Currently, SAI Global own an exclusive 15-year license (with an additional 5-year option) to publish and distribute Australian Standards.
The arbitrator’s decision means that Standards Australia can now take steps to move beyond the exclusive distribution arrangements that have been in place with SAI Global since 2003.
Over the past year, the SIA, on behalf of the health and safety profession, has actively lobbied for an end to the 15-year monopoly distribution arrangements (see related article).
Standards Australia’s Chairman, Richard Brooks, said the arbitration decision was an exciting step towards delivering greater value and improving access to Australian Standards, while building capability and external partnerships to deliver new methods of distribution to end users.
“Improving every aspect of our work – from how we connect with contributors, to how we foster innovation and how we distribute our content has been a major part of our agenda.”

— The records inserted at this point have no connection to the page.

First-principles data

r²SCAN+rVV10 gives Si₈Te₅₂S₄₀ glass (remark: a learned potential made the glass) a density of 4.300 g/cm³, a Young's modulus of 17.8 GPa, a mean coordination of 2.28, a mean bond length of 2.483 Å and a formation energy of -0.0483 eV/atom. r²SCAN+rVV10 predicts that B₀.₅Si₀.₃₉Al₀.₁₁O₀.₉₅₆N₀.₄₉₃ glass (remark: a learned potential made the glass) has a density of 2.318 g/cm³, a Young's modulus of 92.5 GPa, a mean coordination of the cations of 3.49, a mean bond length of 1.574 Å and a formation energy of -2.09 eV/atom.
Computed values

Task: estimate the DFT (LDA) result for a 2D form of monoclinic SnSSe (P2$_1$/m) (1 layer).
Answer: electron affinity 5.55 eV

Ba_{Ca} in calcium titanium oxide CaTi2O4 [Cmcm] (sublattice concentration 1/6) was studied in r²SCAN (remark: doubtful), where its substitution energy E_sub equals 2.04 eV.
Within r²SCAN, Br substituting for O (2-fold site) in ZnMoO4 [P2/c] (1 in 16) (remark: doubtful: it relaxed to a cell whose proportions differ from the given one's by over 8%) is found to have a substitution energy E_sub of 2.88 eV.
Within MACE-MPA-0 (machine-learned potential), Sr substituting for La in Ba2LaTaO6 [R-3] (1 in 4) is found to have a substitution energy E_sub of 2.37 eV.
Within PBEsol, Cd_{Zn} (next to 6 Ag and 4 Zn) in Sr-Ag-Zn compound SrAg7Zn5 [C2] (sublattice concentration 1/10) is found to have a substitution energy E_sub of 0.06 eV.
Within PBEsol, Fe_{Cu} in strontium copper oxide SrCu2O2 [I4_1/amd] (sublattice concentration 1/12) is found to have a substitution energy E_sub of 0.71 eV.
Within HSE06, Pb_{In} in indium selenide In2Se [P6_3/mmc] (sublattice concentration 1/16) is found to have a substitution energy E_sub of 0.51 eV.
Bi_{Sb} in gold indium tin antimonide Au2In2SnSb [P-4m2] (sublattice concentration 1/4) was studied in OFR2 (remark: doubtful: it includes the strain energy of another functional's geometry), where its substitution energy E_sub equals 0.00 eV.
Li_{Pd} (site 2 of 4) in Mg-Hf-Pd compound MgHf2Pd9 [P4/mmm] (sublattice concentration 1/18) was studied in r²SCAN, where its substitution energy E_sub equals 0.54 eV.
Within SOGGA, P_{Cu} in calcium copper oxide Ca2CuO3 [Immm] (sublattice concentration 1/5) (remark: doubtful: it includes the strain energy of another functional's geometry) is found to have a substitution energy E_sub of -1.80 eV.
Sb substituting for Bi in Cu2BiInSe4 [I-42m] (1 in 4) was studied in MACE-MPA-0 (machine-learned potential), where its substitution energy E_sub equals 0.37 eV.
Within r2SCAN+SOC, Sn_{Si} in nickel silicide NiSi [Pmmn] (sublattice concentration 1/16) (remark: doubtful: it includes the strain energy of another functional's geometry) is found to have a substitution energy E_sub of 1.88 eV.
Se substituting for S (next to 5 Cd and 1 Sn) in Cd3SnS4 [P4/mmm] (1 in 16) was studied in PBEsol, where its substitution energy E_sub equals 0.16 eV.
Within PET-OMAD-S (machine-learned potential), Hf_{Lu} in Lu-Au-Al compound LuAuAl [P31m] (sublattice concentration 1/9) is found to have a substitution energy E_sub of 0.66 eV.
Te_{As} (site 1 of 3) in strontium platinum arsenide SrPt4As6 [C2/c] (sublattice concentration 1/24) was studied in r2SCAN+SOC (remark: doubtful: it includes the strain energy of another functional's geometry), where its substitution energy E_sub equals 0.90 eV.
Within r2SCAN+SOC, As_{Pt} in Pt-Al compound Pt2Al3 [P-3m1] (sublattice concentration 1/18) (remark: doubtful: it includes the strain energy of another functional's geometry) is found to have a substitution energy E_sub of 3.54 eV.
A substitutional vanadium impurity at the Ta site in Ta-Mn-Ga compound TaMn2Ga [P4/mmm] (sublattice concentration 1/8) was studied in r²SCAN (remark: doubtful), where its substitution energy E_sub equals -0.37 eV.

We ran r2SCAN on Mg$_{6}$AuSn$_{2}$ in Immm, No. 71 and found that its absorption of a small sphere in water (400 to 700 nm) is 12 μm²/μm³ and its absorption of a small sphere in water (700 to 1350 nm) is 10 μm²/μm³.
When Mg$_{2}$NbIr$_{2}$ in Cmmm, No. 65 is calculated with r2SCAN, the absorption of a small sphere in water (400 to 700 nm) is 13 μm²/μm³ and the absorption of a small sphere in water (700 to 1350 nm) is 5.0 μm²/μm³.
{"compound": "Y4Al3GaO12", "space_group": "P-1, #2", "method": "LDA", "remark": "doubtful: it includes the strain energy of another functional's geometry", "enthalpy of mixing ΔH_mix from the Pnma end members YGaO3 and YAlO3 [meV per atom]": 5.547}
{"compound": "Co2 Ge1 Mn1", "space_group": "P4/mmm", "method": "DFT-PBEsol", "remark": "doubtful", "density of states within about 0.4 eV of the Fermi energy [states/eV per atom]": 0.478}
{"compound": "Al4 Co2 Nb1 Ru3", "space_group": "P4mm", "system": "(110) face, 8.5 Å thin film", "method": "HISS", "density of states within about 0.2 eV of the Fermi energy [states/eV per atom]": 0.317}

[DFT (r2SCAN)] Cd₄Ge₃Sr in P4/mmm (remark: doubtful): mean distance to the nearest neighbour = 2.808 Å, lattice constant c = 8.783 Å, mean distance from the Cd site to its 4 nearest neighbours = 2.808 Å
[DFT (r2SCAN)] LuNi2 in Fd-3m, on the lattice of ScNi2: mean distance to the nearest neighbour = 2.564 Å, mean distance from the Lu site to its 16 nearest neighbours = 2.874 Å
Crystal; System; Functional; Remark; Total electron-impact ionization cross section at 10 eV [Å²]; Total electron-impact ionization cross section at 12 eV [Å²]; Total electron-impact ionization cross section at 15 eV [Å²]; Total electron-impact ionization cross section at 20 eV [Å²]; Total electron-impact ionization cross section at 30 eV [Å²]; Total electron-impact ionization cross section at 50 eV [Å²]
gaseous GeHFCl; name: chlorofluorogermyl radical; binary-encounter-Bethe (BEB) theory on Hartree-Fock orbitals with an ωB97M-V threshold; not checked against measurements; 0.0298; 0.214; 0.832; 2.38; 4.75; 6.72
First-principles data

PBEsol+SOC predicts that Mg₄As₂Se (space group P-6m2) has an atomic volume of 27.1 Å³ per atom.

LAK predicts that TaRu₃ (space group Pm-3m) ([110] axis strained uniaxially by +1.5%) has an atomic volume of 15.2 Å³ per atom.

PET-OMat-S (machine-learned potential) predicts that CdMnTe₂ (space group Cm) has an atomic volume of 34.1 Å³ per atom.

PBE gives Hf₅CN₄ (space group I4/m) (remark: doubtful: it includes the strain energy of another functional's geometry) an E_form of -1.65 eV per atom.

PBEsol predicts that Ru₂Pt (space group R32) has a unit-cell edge length a of 4.704 Å, a c of 13.03 Å, a density ρ of 15.86 g/cm³ and an average nearest-neighbour interatomic distance of 2.676 Å.

PBE predicts that Ga4AlN5 (space group I-4m2) (+1.5% biaxial strain in the (100) plane, other dimensions held) has an average nearest-neighbour interatomic distance of 1.967 Å, a d_min(N–first shell) of 1.926 Å and a d_max from N to its first coordination shell of 1.998 Å.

“However, as the world of publishing changes, we must also change to continue our strong, positive contribution to the community and empower those who use our content.”
SIA Chief Executive, David Clarke, congratulated Standards Australia on taking up the challenge of removing what has long been seen by the SIA as an unfair arrangement to Australian business.

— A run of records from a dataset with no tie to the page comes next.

Computed values

[optB88-vdW//PBE0-D3(BJ)] gas-phase reaction AlH2I → AlH + HI (remark: the same calculation in ωB97M-V missed its lab check): molar enthalpy of reaction at 298 K = 251.6 kJ mol⁻¹
[r2SCAN-D4//PBE0-D3(BJ)] gas-phase reaction Al(CH3CH(CH2)CH3)F2 → Al(CH3)F2 + CH3CHCH2 (remark: the same calculation in ωB97M-V missed its lab check): molar enthalpy of reaction at 298 K = 79.7 kJ mol⁻¹
[r2SCAN-D4//ωB97X-D3(BJ)] gas-phase reaction Ru(chd)(CO)2 + Si(OH)3(Si(OH)3) → Ru(Si(OH)3)2(chd)(CO)2, second reactant: a molecular model of an oxygen vacancy, which is an Si-Si bond; surface modeled: silica; chd: 1,3-cyclohexadiene (remark: not checked against measurements): enthalpy change from reactants to products at 298 K = -172.4 kJ mol⁻¹
[r2SCAN-D4//PBE0-D3(BJ)] the gas-phase reaction GaH2(NiPr2) → GaH2(NHiPr) + propene (remark: not checked against measurements): reaction enthalpy change, ΔH_rxn (298 K) = 63.5 kJ mol⁻¹
[r2SCAN-D4//ωB97X-D3(BJ)] insertion AlH(CH3)2(g) + SiH2(g) → Al(SiH3)(CH3)2(g): enthalpy change from reactants to products at 298 K = -253.3 kJ mol⁻¹
[CCSD(T)//PBE0-D3(BJ)] gas-phase reaction AlCl3 → AlCl2 + Cl (remark: not checked against measurements): molar enthalpy of reaction at 298 K = 479.2 kJ mol⁻¹
[PW6B95-D3(BJ)//ωB97X-D3(BJ)] gas-phase reaction MoCl5 + Si(NH2)(OSiH3)3 → Mo(NH2)Cl4 + SiCl(OSiH3)3, second reactant: a molecular model of an amino group on oxide; surface modeled: silicon oxynitride (remark: not checked against measurements): enthalpy change from reactants to products at 298 K = -49.0 kJ mol⁻¹
[CCSD(T)//PBE0-D3(BJ)] the gas-phase reaction Si(NHtBu)(OMe)3 → Si(NH2)(OMe)3 + Me2C=CH2 (remark: not checked against measurements): reaction enthalpy change, ΔH_rxn (298 K) = 65.0 kJ mol⁻¹
[CCSD(T)//ωB97X-D3(BJ)] the gas-phase protolysis ZrF4 + HCl → ZrClF3 + HF (remark: the same calculation in ωB97M-V missed its lab check on transition metals' reaction enthalpies): enthalpy change from reactants to products at 298 K = 21.6 kJ mol⁻¹
[r2SCAN-D4//PBE0-D3(BJ)] the gas-phase reaction ZnHMe → Zn + CH4 (remark: not checked against measurements): reaction enthalpy change, ΔH_rxn (298 K) = -20.0 kJ mol⁻¹
[ωB97M(2)//PBE0-D3(BJ)] the gas-phase reaction Al(C2H5)2(acac) → Al(C2H5)2 + acac, acac: acetylacetonate (remark: not checked against measurements): molar enthalpy of reaction at 298 K = 580.4 kJ mol⁻¹
[CCSD(T)//PBE0-D3(BJ)] gas-phase reaction SiF3(NEt2) → SiHF3 + EtN=CHMe (remark: not checked against measurements): reaction enthalpy change, ΔH_rxn (298 K) = 145.3 kJ mol⁻¹
[PBE0-D3(BJ)] gas-phase reaction Sn(OMe)4 + NH3 → Sn(NH2)(OMe)3 + MeOH (remark: not checked against measurements): reaction enthalpy change, ΔH_rxn (298 K) = 12.1 kJ mol⁻¹, entropy change of the reaction at 298 K and 1 bar = 25 J/(mol K)
[CCSD(T)//PBE0-D3(BJ)] gas-phase reaction Al(CH3)3 → Al(CH3)2 + CH3 (remark: not checked against measurements): molar enthalpy of reaction at 298 K = 344.6 kJ mol⁻¹
[rev-vdW-DF2//PBE0-D3(BJ)] the gas-phase reaction WO2F2 → WOF2 + O (remark: not checked against measurements): molar enthalpy of reaction at 298 K = 732.6 kJ mol⁻¹
[ωB97M-V//PBE0-D3(BJ)] gas-phase reaction SiMe2Cl2 + H2O → SiMe2Cl(OH) + HCl: reaction enthalpy change, ΔH_rxn (298 K) = -4.5 kJ mol⁻¹, free energy change ΔG for the reaction at 298 K, 1 bar = -7 kJ mol⁻¹, free energy change ΔG for the reaction at 500 K, 1 bar = -9 kJ mol⁻¹, free energy change ΔG for the reaction at 700 K, 1 bar = -11 kJ mol⁻¹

“Standards are an important tool for Australian businesses in many ways, they play a vital role in understanding health and safety responsibilities and implementing good health and safety practice. The price of standards has been increasingly prohibitive and one of the key reasons has been the distribution monopoly. This announcement is the first step in seeing those costs come down.”

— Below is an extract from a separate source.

Computed values

As measured, MgSiO3 (R-3) at ambient pressure has a Debye temperature of 943 K (from elastic constants, from the density and sound velocities measured by Weidner and Ito). As measured, MgSiO3 (akimotoite, R-3) at ambient pressure has a Poisson's ratio of 0.24 and a longitudinal speed of sound of 10.1 km/s. As measured, MgSiO3 (ilmenite, R-3) at ambient pressure has a C44 of 106 GPa (single crystal) and a transverse speed of sound of 5.89 km/s (298 K, isotropic average from elastic moduli). PET-OMAD-S (machine-learned potential) gives akimotoite (magnesium metasilicate) (under an applied pressure of 9 GPa) a c44 of 122.1 GPa, a VRH Poisson's ratio of 0.256, a polycrystalline longitudinal sound velocity of 10.37 km s⁻¹, an aggregate shear-wave velocity VS of 5.940 km s⁻¹ and a Debye temperature ΘD from the average sound velocity of 963.3 K.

Mr Clarke said that the Institute would continue to take a strong interest in the development of the wider distribution market for Australian Standards, and that this announcement was only the first step.
“This is not just about medium and large enterprises. A million small businesses in this country do not access standards because of their cost which directly affects their health and safety. This recent decision will reduce costs which is a positive step, but there is still a case to be made for the Commonwealth to look at subsidising access for some areas of Australian business, especially small business.”
Standards Australia said exactly how the arbitrator’s decision would be implemented is still unclear, but that it is committed to starting the process sometime later this year. In the meantime, Australian Standards will continue to be distributed through SAI Global.
As part of this transition process, Standards Australia will soon begin an open consultation with stakeholders to understand how the current and future distribution models can deliver easier access for those who use Standards Australia’s content.
Standards Australia’s CEO, Bronwyn Evans, emphasised the importance of stakeholder engagement as part of the transition.
“Operating an open and transparent process is our core business. This is an opportunity to design a Standards Australia of the future that relies on all interested stakeholders, whose support and contribution will be vital in the improvement and innovation in the distribution of Australian Standards.”